Rob Lawrance remembered as vibrant, caring man

I Believe takes a team photo May 26 while wearing commemorative shirts of their late friend
I Believe takes a team photo May 26 while wearing commemorative shirts of their late friend (Audra Anderson/Cascadia Daily News)
By Audra Anderson Assistant Editor

During the 2022 Ski to Sea race, Dawn Groves of team Border Traffic was the last kayaker to cross the finish line. She had participated in an early release from Zuanich Point Park after her teammate failed to show for the handoff in time. 

Groves staggered across the grass of Fairhaven’s Marine Park to meet the rest of her team. Any feelings of victory crumbled into devastation as team captain Lynette Skippon broke the news that their teammate had died during the cyclocross leg of the annual race. 

photo  Rob Lawrance sent this selfie to his wife May 29, 2022, before embarking on the cyclocross leg of last year’s Ski to Sea race. He died of a cardiac event while on the route. (Photo courtesy of Amir Freund)  

Rob Lawrance, 58, suffered a fatal cardiac event on the course between Ferndale and Zuanich Point Park, the first death in Ski to Sea’s 50-year history.

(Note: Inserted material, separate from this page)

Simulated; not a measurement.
{"formula": "LaIrPdGe2", "space_group": "P4/nmm", "property": "relaxed structure and formation energy", "method": {"name": "r²SCAN", "program": "dft", "known_error": "On alloys and other crystals with few anions or none in our tests, it missed measured formation enthalpies by 0.05 eV per atom and volumes by 1.5% on average. Its competing phases and elements may have used any of our builds. Put on one zero, their energies agreed within 0.13 meV per atom in nine of ten, but about one magnetic run in fifty ended in another state."}, "notes": ["A learned potential took the relaxation's first steps, and DFT finished it. No distortion of lower symmetry was looked for, except any that an order of spins or orbitals brings, so the crystal may be unstable against one.", "The values with spin–orbit coupling rest on a further run, with no atom moved. All the others leave it out.", "The hull is built from a list of measured and predicted phases of these elements, in the same method. Most of those were relaxed by a learned potential and then loosely by DFT, which in a few left the potential's cell as it was.", "In our tests the cohesive energies of 22 transition metals missed by 0.4 eV per atom on average, and a compound carries its elements' errors in proportion.", "The states at the Fermi level are averaged over about 0.1 eV.", "A label such as Ge1 counts that element's sites, in the structure's order.", "The formation energy is relative to double hcp La, fcc Ir, fcc Pd (ferromagnetic in r²SCAN, unlike the real metal; the moments lower that metal by about 10 meV per Pd atom) and diamond Ge.", "Our list of phases has no other structure of this formula, so none was compared."], "structure": {"origin_choice": 2, "cell": {"a": 4.405, "c": 9.892}, "sites": [["La", "2c", 0.25, 0.25, 0.2574], ["Ir", "2c", 0.25, 0.25, 0.6223], ["Pd", "2a", 0.75, 0.25, 0], ["Ge", "2b", 0.75, 0.25, 0.5], ["Ge", "2c", 0.25, 0.25, 0.8681]], "relaxed_in": "r²SCAN", "before_relaxation": {"source": "a calculated one from the Open Quantum Materials Database", "space_group": "P4/nmm", "origin_choice": 2, "cell": {"a": 4.421, "c": 9.978}, "sites": [["La", "2c", 0.25, 0.25, 0.2574], ["Ir", "2c", 0.25, 0.25, 0.6229], ["Pd", "2a", 0.75, 0.25, 0], ["Ge", "2b", 0.75, 0.25, 0.5], ["Ge", "2c", 0.25, 0.25, 0.8684]]}}, "values": {"formation_energy_eV_per_atom": -0.89, "energy_above_hull_meV_per_atom": 0, "cohesive_energy_eV_per_atom": 5.47, "band_gap_eV": 0.0, "states_at_fermi_level_per_eV_per_atom": 0.53, "unenhanced_sommerfeld_coefficient_mJ_per_K2_per_mol_of_atoms": 1.25, "density_g_per_cm3": 10.08, "volume_Å3_per_atom": 19.19, "magnetic_order": "none", "formation_energy_with_spin_orbit_eV_per_atom": -0.886, "band_gap_with_spin_orbit_eV": 0.0, "states_at_fermi_level_with_spin_orbit_per_eV_per_atom": 0.54, "dimensions_of_bonding": 3, "is_polar": false, "nearest_neighbours_Å": {"Ir–Ge": 2.43, "Pd–Ge": 2.56, "La–Ge": 3.26}, "neighbours": {"La": "8 Ge (4 at 3.26 and 4 at 3.35 Å), 4 Ir at 3.33 Å and 4 Pd at 3.37 Å [1 more Ge at 3.85 Å]", "Ir": "5 Ge (1 at 2.43 and 4 at 2.51 Å) and 4 La at 3.33 Å", "Pd": "4 Ge at 2.56 Å, 4 Pd at 3.11 Å and 4 La at 3.37 Å", "Ge1": "4 Ir at 2.51 Å, 4 Ge at 3.11 Å and 4 La at 3.26 Å", "Ge2": "1 Ir at 2.43 Å, 4 Pd at 2.56 Å and 4 La at 3.35 Å [1 more La at 3.85 Å]"}, "shortest_distances_of_other_pairs_Å": {"Ir–Ir": 3.94}, "lowest_mixture_of_other_formulas": [{"formula": "La2IrPd3Ge4", "space_group": "P4mm", "share_of_atoms": 0.667, "formation_energy_eV_per_atom": -0.883, "structure_is_from": "the Materials Project"}, {"formula": "LaIr2Ge2", "space_group": "P4/nmm", "share_of_atoms": 0.333, "formation_energy_eV_per_atom": -0.869, "structure_is_from": "the Materials Project"}], "energy_above_that_mixture_meV_per_atom": -11}, "notes_on_the_results": {"notes": ["The relaxed crystal is itself among the listed phases, one from OQMD.", "No lower state came from starting with parallel or opposed spins."]}, "run_times": {"relaxation_and_ground_state": ["The learned potential PET-MAD, first guess at the structure, which DFT may not use (10 atoms): 10 s on 4 vCPUs (AMD EPYC).", "r²SCAN single point, 8 runs (10 atoms): from 10 s (196 k-points, light settings) to 22 s (192 k-points, spin-polarised, light settings) on 4 vCPUs (AMD EPYC), summing to 2.2 min.", "r²SCAN single point, 4 runs (20 atoms, spin-polarised, light settings): from 15 s (98 k-points) to 22 s (96 k-points) on 16 vCPUs (AMD EPYC), summing to 68 s.", "r²SCAN relaxation (10 atoms, 196 k-points, 5 steps): 24 s on 4 vCPUs (AMD EPYC).", "r²SCAN relaxation (10 atoms, 486 k-points, 5 steps): 16 s on 16 vCPUs (AMD EPYC).", "r²SCAN single point with band energies (10 atoms, 256 k-points, bands at 126 k-points): 12 s on 16 vCPUs (AMD EPYC).", "r²SCAN single point with density of states (10 atoms, 147 k-points, 1,176-point k-mesh for the density of states): 9 s on 16 vCPUs (AMD EPYC).", "r²SCAN+SOC single point with density of states (10 atoms, 147 k-points, 1,176-point k-mesh for the density of states): 26 s on 16 vCPUs (AMD EPYC).", "Together these used 46 vCPU-minutes."]}}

An avid cyclist who appeared in good health, Lawrance fell victim to a congenital heart defect he didn’t know about. 

Nearly one year later, on Friday, May 26, his team members gathered in their late friend’s backyard in Blaine for a pre-race potluck, a poster of Lawrance propped on an easel behind them. They shared food, drinks, laughs, stories and details for Sunday’s event.  

After last year’s tragedy, the team didn’t want to pressure anyone into registering again for the 50th-anniversary race, yet they all showed up for Friday’s meeting. And again on Sunday. 

photo  During the team’s pre-race meeting, sea kayak racer Dawn Groves looks at the team T-shirt, which features the last photo Rob Lawrance took right before he embarked on the cyclocross leg of Ski to Sea in 2022. (Audra Anderson/Cascadia Daily News)  

“It’s a necessary step,” Groves said Friday. “We went through a trauma and that trauma is being relived this weekend whether we’re together or not. So being together, we at least can support each other.” 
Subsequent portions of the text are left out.